Leo’s character is not Spanish. She resides, drinks, dances, works with Spanish people, and even her former fiance, Peter, had recognized an affinity in her for all that was Spanish, but she remains an outsider. Her blond hair, her eyes, her skin, her dancing sets her apart, forever from this world, no matter how intertwined she may or wants to be. Which sets forth important questions of cultural belonging, but it isn’t simply a cultural dispossession which Leo experiences; Leo can be classified as dispossessed in many respects because of her lack of belonging. Leo does not have a family, even Peter is away. We even meet her as she has lost her job and as she decides to rebrand herself Leo instead of Leonora. But this isn’t exactly the source of her dispossession or displacement – it’s that they are things that never really belonged to her in the first place.

Her childhood she feels went quickly because she was always thinking of growing up and thus never actually grew up -so that she neither belongs to her childhood or her adulthood.

She explains how she felt no pain leaving her family when she left home, and thus there is the impression that she never felt the proximity and belonging in her family to begin with. There is little mention of missing them, if any at all.

The job she is fired from, she absolutely despised and would rather work for less money than go back – again, she experiences a loss of something she felt no connection to.

Even her name, as much as she has rebranded herself, she feels no remorse at the loss of the conception of “Leonora” – an identity she neither liked or wishes to hang onto.

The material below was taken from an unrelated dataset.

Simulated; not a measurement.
{"formula": "Cs2MgGe3Se8", "space_group": "P2_12_12_1", "property": "relaxed structure and ground state", "method": {"name": "LAK", "program": "VASP 6.6.1", "in_general": "The crystal is relaxed with density functional theory in VASP, a plane-wave PAW code, using LAK, a meta-GGA functional, with spin. DFT starts from a learned potential's guess (PET-MAD or PET-OMat) where that lies near the starting structure, and from the starting structure too where the guess goes far. A few collinear magnetic orders are tried wherever a moment survives, and the relaxation keeps the starting symmetry unless such an order lowers it. All this is at 0 K, for perfectly ordered crystals, without zero-point energy, spin–orbit coupling, a Hubbard U or long-range dispersion forces. VASP gives the energies, forces and stresses, and our own optimiser moves the atoms and the cell, with the stress corrected for the finite cutoff."}, "structure": {"cell": {"a": 7.801, "b": 13.087, "c": 18.17}, "sites": [["Cs", "4a", 0.2246, 0.1936, 0.3486], ["Cs", "4a", 0.2454, 0.1278, 0.9456], ["Mg", "4a", 0.0133, -0.0011, 0.652], ["Ge", "4a", 0.0132, 0.5266, 0.3458], ["Ge", "4a", 0.2324, 0.5506, 0.6774], ["Ge", "4a", 0.2435, 0.5573, 0.0173], ["Se", "4a", -0.0022, 0.4066, 0.4496], ["Se", "4a", 0.0034, 0.9168, 0.2636], ["Se", "4a", 0.0071, 0.1193, 0.7649], ["Se", "4a", 0.0118, 0.1146, 0.5352], ["Se", "4a", 0.2142, 0.3728, 0.6388], ["Se", "4a", 0.234, 0.1286, 0.1513], ["Se", "4a", 0.2383, 0.3792, 0.0545], ["Se", "4a", 0.2402, 0.3723, 0.8441]], "relaxed_in": "LAK", "starting_structure": "a measured one from the Crystallography Open Database", "before_relaxation": {"space_group": "P2_12_12_1", "cell": {"a": 7.663, "b": 12.724, "c": 17.772}, "sites": [["Cs", "4a", 0.2306, 0.1874, 0.3483], ["Cs", "4a", 0.2442, 0.1261, 0.9462], ["Mg", "4a", 0.0193, 0.001, 0.6524], ["Ge", "4a", 0.0168, 0.5255, 0.3467], ["Ge", "4a", 0.235, 0.5501, 0.6776], ["Ge", "4a", 0.2399, 0.56, 0.017], ["Se", "4a", 0, 0.4027, 0.4497], ["Se", "4a", 0.0038, 0.9127, 0.2622], ["Se", "4a", 0.0089, 0.1212, 0.7677], ["Se", "4a", 0.0154, 0.1207, 0.5353], ["Se", "4a", 0.221, 0.3694, 0.6402], ["Se", "4a", 0.2285, 0.1313, 0.1501], ["Se", "4a", 0.2341, 0.3796, 0.053], ["Se", "4a", 0.2365, 0.3719, 0.8435]]}}, "values": {"volume_Å3_per_atom": 33.12, "density_g_per_cm3": 4.08, "formation_energy_eV_per_atom": -0.83, "band_gap_eV": 2.05, "least_direct_gap_eV": 2.05, "magnetic_order": "none"}, "measured": ["Measured at an unlisted temperature: a = 7.663 Å, b = 12.724 Å and c = 17.772 Å (Morris et al., Chemistry of Materials, 2013; COD 4001805). The relaxed volume is 7.0% larger. In the measured cell, the relaxed fractional coordinates put every atom within 0.10 Å of its measured place."], "notes_on_the_results": {"notes": ["Relaxed Cs₂MgGe₃Se₈: space group P2_12_12_1, 56 atoms in the primitive cell, 33.12 Å³ per atom, 4.08 g/cm³", "Neighbours: Cs1 has 10 Se at 3.69 to 4.44 Å [1 more Se at 4.84 Å]. Cs2 has 9 Se at 3.69 to 4.04 Å. Mg has 4 Se (2 at 2.58, 1 at 2.59 and 1 at 2.61 Å) [MgSe₄ tetrahedron, angles 100 to 114°]. Ge1, Ge2 and Ge3 have 4 Se at 2.32 to 2.46 Å [GeSe₄ tetrahedron, angles 96 to 117°]. Se1 has 2 Ge at 2.41 and 2.46 Å (103° apart) and 3 Cs (1 at 3.78, 1 at 3.95 and 1 at 4.44 Å). Se2 and Se7 have 2 Ge at 2.41 to 2.46 Å (84 to 102° apart) and 3 Cs at 3.84 to 4.30 Å. Se3 and Se6 have 1 Ge at 2.32 to 2.35 Å, 1 Mg at 2.58 to 2.59 Å and 2 Cs at 3.69 to 3.89 Å. Se4 has 1 Ge at 2.33 Å, 1 Mg at 2.61 Å and 3 Cs (1 at 3.91, 1 at 3.97 and 1 at 4.04 Å). Se5 has 2 Ge at 2.41 and 2.44 Å (84° apart) and 2 Cs at 3.92 and 4.08 Å. Se8 has 1 Ge at 2.34 Å, 1 Mg at 2.58 Å and 1 Cs at 3.69 Å. The shortest Ge–Ge distance is 3.24 Å and Mg–Ge 3.71 Å.", "Formation energy: −0.830 eV per atom, from bcc Cs (space group Im-3m), hcp Mg (space group P6_3/mmc), Ge (space group Fd-3m) and trigonal Se (space group P3_121).", "Magnetism: no moments survive from a start with parallel spins.", "Band gap (LAK): 2.05 eV, direct, at Γ."]}, "run_times": {"this_calculation": ["The learned potential PET-MAD, first guess at the structure, which DFT may not use (56 atoms): 18 s on 4 vCPUs (AMD EPYC).", "VASP, LAK single point, 2 runs (56 atoms): 17 min (4 k-points, spin-polarised, light settings) and 24 min (12 k-points) on 16 vCPUs.", "The learned potential PET-OMat, finite-difference Hessian to precondition DFT's relaxation (56 atoms): 14 s on 4 vCPUs (Intel Xeon).", "VASP, LAK relaxation (56 atoms, 4 k-points, 8 steps): 82 min on 16 vCPUs (Intel Xeon).", "VASP, LAK single point with band energies (56 atoms, 6 k-points, bands at 46 k-points): 2.3 h on 16 vCPUs (Intel Xeon).", "Together these used 69 vCPU-hours."]}}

And Mikel – this person whom she feels for the first time able to love, she loses the idea of him as the war scarred boy with Spanish cakes and the possibilities of her daydreams of their life together when she discovers he is married, but this idea, was not real or ever possible, and never truly belonged to her.

Leo is in a constant state of dispossession. But hers is one of never having possessed – not even herself.

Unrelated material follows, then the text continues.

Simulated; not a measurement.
{"formula": "C16H26O2S2", "space_group": "P-1", "property": "refractive index and optical absorption", "method": {"name": "r²SCAN+rVV10 by independent particles, moved to HSE06's gap, without excitons, local fields, phonons or spin–orbit coupling", "program": "dft", "known_error": "In our tests on three crystals of molecules or rare-gas atoms the refractive index was 6 to 9% too high, partly because their relaxed cells are denser than the measured ones."}, "notes": ["Local fields, which are strong in a molecule or a molecular ion, would lower the index most along its bonds, and can halve the birefringence, though they hardly changed a carbonate's.", "The onsets rest on HSE06's gap, which is too narrow in such crystals, and leave out excitons, which lower a real edge and so take back much of that error, or reverse it. In our two tests, that gap lay 0.3 and 0.4 eV above the measured edge of absorption.", "Coordinates of k are in the reciprocal axes of the conventional cell.", "The remaining notes are on the crystal's structure and ground state.", "In a crystal of molecules, the gap in r²SCAN+rVV10 was typically 35 to 45% narrower than by G₀W₀ in our tests."], "structure": {"cell": {"a": 5.767, "b": 6.419, "c": 10.821, "alpha": 82.47, "beta": 90.68, "gamma": 85.21}, "sites": [["C", "2i", 0.0271, 0.2799, 0.1501], ["C", "2i", 0.0173, 0.2991, 0.5701], ["C", "2i", 0.0337, 0.0851, 0.6443], ["C", "2i", 0.18, 0.5613, 0.4226], ["C", "2i", 0.197, 0.3626, 0.4922], ["C", "2i", 0.2189, 0.788, 0.843], ["C", "2i", 0.3299, 0.7666, 0.9732], ["C", "2i", 0.3668, 0.667, 0.7566], ["H", "2i", 0.0205, 0.4406, 0.1013], ["H", "2i", 0.1381, 0.9579, 0.3258], ["H", "2i", 0.1026, 0.2832, 0.2424], ["H", "2i", 0.1416, 0.1786, 0.0991], ["H", "2i", 0.1182, 0.9652, 0.5931], ["H", "2i", 0.2256, 0.8555, 0.0354], ["H", "2i", 0.2771, 0.6606, 0.6679], ["H", "2i", 0.3209, 0.611, 0.363], ["H", "2i", 0.3513, 0.2553, 0.4869], ["H", "2i", 0.3423, 0.6011, 1.0137], ["H", "2i", 0.4064, 0.504, 0.7999], ["H", "2i", 0.5047, 0.8198, 0.9711], ["H", "2i", 0.5301, 0.7381, 0.7383], ["O", "2i", 0.4519, 0.1202, 0.748], ["S", "2i", 0.2098, 0.0774, 0.7874]], "relaxed_in": "r²SCAN+rVV10", "starting_structure": "a measured one from the Crystallography Open Database"}, "values": {"refractive_index_at_long_wavelengths": 1.72, "electronic_permittivity": 2.95, "refractive_index_at_589_nm": 1.75, "refractive_index_at_589_nm_by_polarisation": {"at 34° from c": 1.63, "at 14° from a": 1.75, "at 38° from b": 1.86}, "birefringence_at_long_wavelengths": 0.197, "birefringence_at_589_nm": 0.226, "abbe_number": 31, "onset_of_direct_absorption_at_1_per_μm_eV": 4.66, "onset_above_band_gap_eV": 0.02, "onset_of_direct_absorption_at_10_per_μm_eV": 4.85, "direct_absorption_at_589_nm_per_μm": 0, "efficiency_of_an_ideal_solar_cell_0.5_μm_thick_by_direct_absorption_percent": 0.0}, "ground_state": {"method": "r²SCAN+rVV10", "program": "dft", "energy_above_hull_meV_per_atom": 118, "magnetic_order": "none"}, "notes_on_the_results": {"notes": ["Every transition is moved up by 0.89 eV, which makes the least direct gap 4.66 eV, as in HSE06. That is also its band gap, to within 0.02 eV.", "The transition across r²SCAN+rVV10's least direct gap, at the zone-boundary point k = (0.5, 0, −0.5), is weak: its Kane energy 2|p|²/m is 0.63 eV, as a mean over polarisations. The first transition at that point whose mean Kane energy is 1 eV or more lies 0.66 eV higher.", "Some polarisation reaches 1 per μm at 4.66 eV, and at 4.85 eV all of them do, a spread of 0.19 eV. The first polarisation lies at 40° from b and the last at 39° from b, 79° apart.", "Up to 12 eV, the mean ε₂, smoothed by 0.1 eV, has peaks of 1.2 at 5.0 eV, 2.8 at 5.6 eV, 2.8 at 6.2 eV and 1.2 at 7.7 eV.", "The remaining notes are on the crystal's structure and ground state.", "Its volume ends 8% smaller than in the measured structure from which it began. The calculation leaves out thermal and zero-point expansion."]}, "run_times": {"this_property": ["HSE06 single point with band energies (46 atoms, 18 k-points, bands at 7 k-points): 16 s on 16 vCPUs (AMD EPYC).", "r²SCAN+rVV10 single point with independent-particle optics (46 atoms, 48 k-points, 24-point k-mesh for the optics, 160 bands, k·p interpolation between the k-points): 15 s on 16 vCPUs (AMD EPYC).", "r²SCAN+rVV10 single point with independent-particle optics (46 atoms, 48 k-points, 1 k-point for the optics, 67 empty bands): 13 s on 16 vCPUs (AMD EPYC).", "Together these used 12 vCPU-minutes."]}}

In this way, Colton is able to approach the plight of an immigrant in a new nation, a stranger in a new place from an inverse angle. She portrays the American as the one without a sense of belonging, whereas her Spanish characters, especially Mikel have extreme ties to the community in which they reside. Where Leo seems not to belong at all in the very country she was born, the immigrants in the story find an immense sense of belonging. However, this is a constructed belonging; it is one dependent upon and shaped by the Cafe, the grocery story, the pillars of this corner of New York which have been made and are preserved by the Spanish people themselves. Colton seems to suggest then, that an immigrant is to find a sense of belonging upon migrating, but that this is constructed, not artificial but also not primordial.